Subsequent pix of Les and ourselves taken in 1937 are at the time when the germs of the idea for the "Science Fiction Service" were first formed. Yet another great event in fandom although we weren't to know it at the time -- but from the clients of the old SERVICE scores of new fans were made, and are still being made. Their names are legion.
There remains a vivid memory of a stf meeting in Liverpool, held at the office of the SERVICE on one of those many trips we paid to Liverpool. Now ;think back on it, it was one of the grandest meetings we ever attended -- although we can't remember anything startling that happened -- except a gabfest.
May those days of meetings come again before very long.
FOR SEVERAL YEARS NOW American fans have been praising the work of Hannes Bok as an artist, for he brought to fantasy art a new bizarreness -- something a little more outre than any other artist before him, and what is more, something that was definitely needed.
Opinions may be, and are, divided as to the merits of his work. It would seem that there can be no dividing line between liking and disliking his stuff. Unlike Finlay who relies more on the fantastic backgrounds he imposes his figures and creations on, Bok seldom uses backgrounds at all. He just symbolises figures, and the reader is caught short with a bald view of a queer-looking monstrosity. Therein lies Bok's success, or the reverse, according to one's taste.
We personally, have never been inclined to encourage the type of art work that Hannes Bok depicts, feeling that it has not been an advancement to fantasy art. Yet -- after a lengthy absence from studying the field, we are inclined to change our opinion. With Bok's first long fantasy story in the December UNKNOWN - "The Sorcerer's Ship," --,and art-work by himself, we begin to see a little beyond the misty veil that has perhaps obscured a vision previously, a veil that seems to have been pierced by keener eyes than our own.
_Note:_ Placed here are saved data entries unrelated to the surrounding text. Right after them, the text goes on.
Computed properties of IrCu5 (C2/m)

IrCu5 was modelled from NiCu5 (C2/m; itself made from Cu by substitution) by replacing Ni by Ir.

We optimised the atoms and lattice with plane-wave PBEsol, keeping the symmetry. For comparison we relaxed it with the machine-learned potential SevenNet-0.

Computing times, on virtual CPUs of a shared Intel Xeon (Granite Rapids) server
Method | k-points | One run
PBEsol | 14×9×14 | 3.2 min on 2 CPUs
r2SCAN | 14×9×14 | 2.9 min on 2 CPUs
SevenNet-0 | n/a | under 1 s on 1 CPU
One run is the wall time to compute the 6-atom cell from scratch, at fixed geometry with those k-points, plus any analysis of its bands, orbitals and charges, which differs between methods.

The density of states is a broadened average over interpolated bands, and can be 20% or more from the value at the Fermi level itself.

The crystal is monoclinic (C2/m). Its primitive cell in extended XYZ format, in Å:
6
Lattice="0 2.5797 0 -1.4986 0 4.1634 6.669 -1.2898 -0.0265" pbc="T T T"
Ir -0.749 0 2.082
Cu 3.412 1.29 2.768
Cu 1.014 1.29 3.464
Cu 0 1.29 0
Cu 4.156 0 0.673
Cu 1.758 0 1.369

At 0 K, SevenNet-0 finds no imaginary vibration in a supercell of 48 atoms. In PBEsol it is unstable against its elements.

Formation energy (eV/atom): PBEsol gives 0.067, SevenNet-0 gives 0.055
Volume per atom (Å³): PBEsol gives 11.92, SevenNet-0 gives 12.38
Bulk modulus (GPa): SevenNet-0 gives 165
Density of states at E_F (states/eV per atom): PBEsol gives 0.58

It has no band gap in PBEsol, and the states at the Fermi level are mainly Ir d, Cu d and Cu s.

Bok is not very old. Compared with the artistic experiences of Paul, Wesso; Schneeman, and the many others, he is but an infant. If memory serves us rightly, he must be in his early twenties. Certainly not more. He was "discovered," if such a term can be used on a fertile imagination that would surely find an 'out' at some time or other, by one of the Los Angeles fans just prior to the outbreak of the European war.
His style has not changed since those earlier drawings, yet his art-work still has a freshness about it that makes it subtly intriguing. Throughout the past three years he has had numerous illustrations in ASTOUNDING not a few in WEIRD, and now the art-work for his own full-length novel in ASTOUNDING. Not too bad a start, considering the difficulty of 'crashing' the already over-crowded market. Yet Hannes was not satisfied with doing just art-work, and recently stated that he was retiring from the art field to take up writing seriously. We viewed this with a certain amount of suspicion, wondering if the leopard could change its spots as easily as all that. Our first preview of his literary style came with "Letter To An Invisible Woman," in the October UNKNOWN. The idea was good, although the development of the story was not taken full advantage of. Neither was the writing technique out of the ordinary. It was a fair story in all respects, and on a par with the many other stories that appeared in that magazine by authors we have seldom heard of.
Having read his first long novel in the latest issue of UNKNOWN, we feel urged to write in his favour."The Sorcerer's Ship" is not an outstanding story, certainly not along the policy lines of UNKNOWN, it gives a glimpse of what may well be in store for fantasy readers in the near future, for Bok has that very rare talented imagination that has come to very few writers in the past decade. We liken this story of his to some of Lovecraft's work, with a taste of Merritt thrown in also. While nowhere near their standards as yet, we feel that with careful development Bok can and will be a worthy successor to the Old Masters.